(Problem): According to the article on Jakarta Commons, which package in Commons Collections have most people yet to notice?

(Text under study):

---

ONJava.com -- The Independent Source for Enterprise Java
oreilly.comSafari Books Online.Conferences.


AddThis Social Bookmark Button

The Hidden Gems of Jakarta Commons, Part 1

by Timothy M. O'Brien

If you are not familiar with the Jakarta Commons, you have likely reinvented a few wheels. Before you write any more generic frameworks or utilities, grok the Commons. It will save you serious time. Too many people write a StringUtils class that duplicates methods available in Commons Lang's StringUtils, or developers unknowingly recreate the utilities in Commons Collections even though commons-collections.jar is already available in the classpath. Seriously, take a break. Check out the Commons Collections API and then go back to your task; I promise you'll find something simple that will save you a week over the next year. If people just took some time to look at Jakarta Commons, we would have much less code duplication--we'd start making good on the real promise of reuse. I've seen it happen; somebody digs into Commons BeanUtils or Commons Collections and invariably they have a "Oh, if I had only known about this, I wouldn't have written 10,000 lines of code" moment. There are still parts of Jakarta Commons that remain a mystery to most; for instance, many have yet to hear of Commons CLI or Commons Configuration, and most have yet to notice the valuable functors package in Commons Collections. In this series, I emphasize some of the less-appreciated tools and utilities in the Jakarta Commons.

---

(Listed records):
- Ba2OTe(001) (P4/nmm)/magnesium silicon arsenide (100) (I-42d) heterointerface, lattice match 2: ML-r²SCAN+rVV10 with HSE06 band edges valence offset (film less substrate) -0.5 eV
- AgIn–alumina interface, interfacial oxygen 2 nm⁻²: ML-DFT (r2SCAN) (remark: a learned potential made the glass; this method failed a lab check) effective work function 4.7 eV
- Ba2Sc2Se5 [Pnma], temperature: 300: ML-DFT (r2SCAN) mean lattice thermal conductivity with one isotope of each element at 300 K by the Boltzmann equation in r2SCAN 1.2 W/(m K)
- LaMn3Ga4O12 [Im-3, cubic]: ML-r²SCAN+U predicted band gap 3.0 eV
- W4Ge3 [Pc], (10-1) surface: ML-DFT (r2SCAN) surface energy 1.6 J/m2
- a-As0.4Te0.3S0.19Ge0.11: ML-r²SCAN+rVV10 (remark: a learned potential made the glass) Young's modulus 21 GPa
- Fr2Mo2O7 [P-1, triclinic], P_Fr: ML-r²SCAN with HSE06 band edges (remark: further charges may be stable) transition level above valence band (0/-1) 4.6 eV
- Ba8Bi5At [I-4, tetragonal], (101) slab, from the bulk band edges: ML-hybrid DFT (HSE06) ionization energy 3.3 eV
- In0.0625Ga0.9375As/In0.0625Al0.9375As on GaAs(001): ML-HSE06 + spin-orbit coupling (remark: this method failed a lab check) electron barrier from the first layer into the second 0.2 eV
- La4TiSeS2 [P2/m]: ML-r²SCAN+rVV10 bulk modulus 69 GPa
- film of tantalum dioxide (101) (P42/mnm) on silver zinc tin sulfide (103) (I-42m): ML-r²SCAN+rVV10 with HSE06 band edges (remark: this method failed a lab check) electron barrier 0.2 eV
- V6Cr2Ga [C2/m, monoclinic], (20-1) slab: ML-DFT (r2SCAN) work function 4.1 eV
- NaLaNiWO6 [P21/m, monoclinic], (001) slab, from the bulk band edges: ML-r²SCAN+U ionization energy 5.3 eV
- Y6In2Se3S9 [Cmc21, orthorhombic]: ML-hybrid DFT (HSE06) electronic permittivity 6.2
- Zr2Be5Zn6P10 [Cc, monoclinic], temperature: 300: ML-r²SCAN+rVV10 mean lattice thermal conductivity with one isotope of each element at 300 K by the Boltzmann equation in r2SCAN 5 W/(m K)
- RbGeF3 [R3m, rhombohedral], (0001) slab: ML-DFT (r2SCAN) surface energy 0.1 J/m2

---

(Task result): The functors package.